Next week the city council will consider repealing the city's anti-scalping laws.

The discussion all started with a plan to create a scalper-free buffer zone around any event where tickets are sold.

That idea found little support.

The new plan would remove all restrictions on the resale of tickets.

With the Thunder shooting their way to the playoffs, tickets to get into the Chesapeake Arena will be a hot commodity.

That could lead to lots of scalpers reselling tickets, especially if the city's scalping ban is shot down.

"I think we ought to repeal the old ordinance and go on," OKC councilman Pat Ryan said.

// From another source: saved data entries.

First-principles data

## Ca2EuVO6 (R-3)
DFT-r2SCAN results
shear modulus of elasticity: 62 GPa
Young's modulus: 162 GPa

## BiTlTe₂ (#166), spin polarisation off
r2SCAN+rVV10 results
calculated direct band gap: 0.55 eV

## Zn₃Fe (#221)
DFT-r2SCAN results
D_calc: 8.04 g/cm^3
cohesive energy E_c: 2.29 eV atom⁻¹
electronic density of states at the Fermi level N(E_F): 0.347 per eV per atom

## FeCa₄O₅ (#12)
r2SCAN+U+rVV10 results
largest atom-resolved magnetic moment: 3.48 μB
μ_0M: 0.00 T
energy change from FM to the most stable non-FM ordering: -15 meV per magnetic atom

## cubic HfO2 (Fm-3m)
DFT-HSE06 results
calculated direct band gap: 5.41 eV
expt.: HfO2 (monoclinic, P21/c): smallest direct gap 5.61 eV (powder, 300 K, diffuse reflectance)

## Zn₂Ag₂Ca₃P₄ (#164)
DFT-HSE06 results
calculated direct band gap: 0.08 eV

## Al9O3N7 (R3m)
DFT-r2SCAN results
shear modulus of elasticity: 122 GPa
Young's modulus: 308 GPa

## VN₂F₂ (#123)
r2SCAN+rVV10 results
enthalpy of formation: -1.82 eV atom⁻¹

Computed values

* ZrSnSe4 (Cmc21), 2D form, 2L: PET-MAD-S 1.6+D3(BJ) (machine-learned potential) energy of cleavage 0.33 J/m2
Task: estimate the r2SCAN meta-GGA result for ZrGe2 in Cmcm.
Answer: E_form -0.63 eV per atom

Q: What does r2SCAN+rVV10 give for K2GeCl6 in I4/m?
A: The E_form is -1.67 eV per atom.

Task: estimate the r2SCAN meta-GGA result for tetragonal LiPdTl2 in #123.
Answer: E_form -0.23 eV per atom

Q: What does r2SCAN+D4 give for trigonal AlSiTe3 in #162?
A: The E_form is -0.33 eV per atom.

Q: What does DFT-LDA give for tetragonal TaNbS in #129?
A: The E_form is -0.76 eV per atom.

Task: estimate the rev-vdW-DF2 result for PbFCl-type PbIF.
Answer: E_form -1.55 eV per atom

Q: What does r2SCAN meta-GGA give for kyanite-type Al2GeO5?
A: The E_form is -2.76 eV per atom.

Task: estimate the r2SCAN+rVV10 result for rhombohedral Rb2Ba2PI3 in #166.
Answer: E_form -1.70 eV per atom

Experimentally, Na2S (cubic, Fm-3m) has a formation enthalpy of -372 kJ/mol (298 K).
Q: What does DFT (PBEsol) give for Na2S in P63mc?
A: The E_form is -0.99 eV per atom.

Q: What does r2SCAN+rVV10 give for LiInSnSe4 in I-4?
A: The E_form is -0.75 eV per atom.

Q: What does r2SCAN meta-GGA give for tetragonal NaPdTe in #129?
A: The E_form is -0.64 eV per atom.

Task: estimate the r2SCAN+rVV10 result for orthorhombic InGa2Se3 in #63.
Answer: E_form -0.66 eV per atom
DFT results

According to MACE-MPA-0 (machine-learned potential), rhombohedral As2 Mg1 Sn1 (R3m, no. 160) has a volume of 28.7 Å³ per atom.
According to PBE, BaSrPb2O6 (Imm2) has a volume of 16.1 Å³ per atom.
At the AM05 level, Sr2MgMoO6 (I4/m) shows a volume of 12.3 Å³ per atom. In the lab, Sr2MgMoO6 (P-1) shows a volume of 12.29 Å³/atom (diffraction).
At the PBEsol level, tetragonal NaNbO₃ (P4/mbm, no. 127) shows a volume of 11.9 Å³ per atom. As measured, NaNbO3 (Pbcm) has a volume of 11.92 Å³/atom (diffraction).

r²SCAN gives Zn₄Au₂Ba (No. 62) a DOS at EF with SOC of 0.38 per eV per atom.
r²SCAN predicts that Sn₄HfSc (No. 38) has a calculated E_gap of 0.00 eV.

Simulation summary

Calculations on Na2MgSnTe4 in I-42m with an independent-particle absorption spectrum (r²SCAN+rVV10, shifted to G0W0's gap) yield a calculated absorption onset relative to the band gap of 0.84 eV, a birefringence at a wavelength of 589 nm of 0.317 and a refractive index n (λ = 589 nm) of 2.99.

Calculations on orthorhombic P2O5 (phosphorus(V) oxide) in No. 43 with an independent-particle absorption spectrum (r²SCAN, shifted to HSE06's gap) yield a calculated absorption onset relative to the band gap of 0.38 eV, a birefringence at a wavelength of 589 nm of 0.048 and a refractive index n (λ = 589 nm) of 1.58. In experiments on it, the size of the birefringence is 0.044 (orthorhombic (metastable)) and the refractive index is 1.578 (O-form, orthorhombic, at 589 nm, middle principal value).

Calculations on Ba2SeO5 in I4mm with an independent-particle absorption spectrum (r²SCAN, shifted to HSE06's gap) yield a calculated absorption onset relative to the band gap of 0.79 eV, a birefringence at a wavelength of 589 nm of 0.062 and a refractive index n (λ = 589 nm) of 1.82.

Calculations on monoclinic Ca2Sn3O8 in No. 12 with an independent-particle absorption spectrum (r²SCAN, shifted to HSE06's gap) yield a calculated absorption onset relative to the band gap of 0.39 eV, a birefringence at a wavelength of 589 nm of 0.045 and a refractive index n (λ = 589 nm) of 1.84.

Calculations on MgZn2S3 in Cmc21 (gap: G0W0, wavelength: 589, thickness: 500) with an independent-particle absorption spectrum (r²SCAN+rVV10, shifted to G0W0's gap) yield a calculated absorption onset relative to the band gap of 0.03 eV, a refractive index n (λ = 589 nm) of 2.18 and a birefringence at a wavelength of 589 nm of 0.017.

Calculations on monoclinic K2Sb4O11 in No. 12 (gap: own, wavelength: 589, thickness: 500) with r²SCAN yield a calculated absorption onset relative to the band gap of 0.52 eV, a calculated EP at the smallest direct gap of 0.00 eV, a refractive index n (λ = 589 nm) of 1.77 and a birefringence at a wavelength of 589 nm of 0.036.

With an independent-particle absorption spectrum (r²SCAN, shifted to HSE06's gap), we obtain for tetragonal RbInTe2 in No. 140 a calculated absorption onset relative to the band gap of 0.84 eV, a birefringence at a wavelength of 589 nm of 0.358 and a refractive index n (λ = 589 nm) of 2.89.

With r²SCAN, we obtain for tetragonal TiGe2O6 in No. 136 (gap: own, wavelength: 589, thickness: 500) a calculated absorption onset relative to the band gap of 1.28 eV, a calculated EP at the smallest direct gap of 0.00 eV, a refractive index n (λ = 589 nm) of 2.19 and a birefringence at a wavelength of 589 nm of 0.153.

Task: estimate the DFT (PBEsol) result for the band of the antisymmetric C-H stretch of CH2 bonded to two C (mixed with the antisymmetric C-H stretch of CH2 bonded to C and Si; one mode per cell) at the reacting site after the step O-H* + Si(nPr)Cl3 → O-Si(nPr)Cl2* + HCl on a-SiO2 terminated by OH at an areal density of 4.1 nm⁻² (1.5 nm² surface cell) (remark: not checked against measurements; one small patch, and a learned potential made the glass; the product may have lower forms).
Answer: infrared intensity (per cell, field normal to the surface) 0.8 km/mol

Task: estimate the rev-vdW-DF2 result for the band of the bend of SiH bonded to two Cl and Si (the lower in wavenumber of 2 such; one mode per cell) at the reacting site after the step SiH2Cl2(g) → SiHCl2* + H* (at the two atoms of one dimer (bare Si and bare Si)) on clean Si(001)-2×1 (2.4 nm² cell) (remark: not checked against measurements; the product may have lower forms).
Answer: infrared intensity (per cell, field normal to the surface) 71 km/mol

Rb2KGaF6 (space group #225) was studied in LDA, where its rubidium p-band centre (occupied states only) equals -6.56 eV and its energy of the F p band bottom relative to the Rb p band top equals 3.46 eV.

Councilman Ryan opposes the current scalping law limiting the resale of tickets to a mere 50 cents above face value.

Ryan believes the open market should dictate price.

"I don't believe the government has any right to get between a willing buyer and a willing seller," Ryan said.

"The political will seems to be let the free market reign and have no restriction on the resale of tickets," OKC special projects manager Tom Anderson said.

The fact is, if the scalping restriction is removed, the city certainly won't be alone.

"Oklahoma City is the only city in Oklahoma that has an anti-ticket scalping law on the books," Anderson said.

Mike Chandler, an admitted scalper, worries an all out repeal will lead to more fraudulent tickets being sold to Thunder games.

"If you open it up to just anyone that wants to come to town on their way through, I think that's bad as far as to protect the public," Chandler said.

The council is set to vote on the possible repeal next week.

Councilman Ryan said if that passes, he will explore the possibility of having ticket scalpers secure a city license.

That's an idea Chandler actually supports.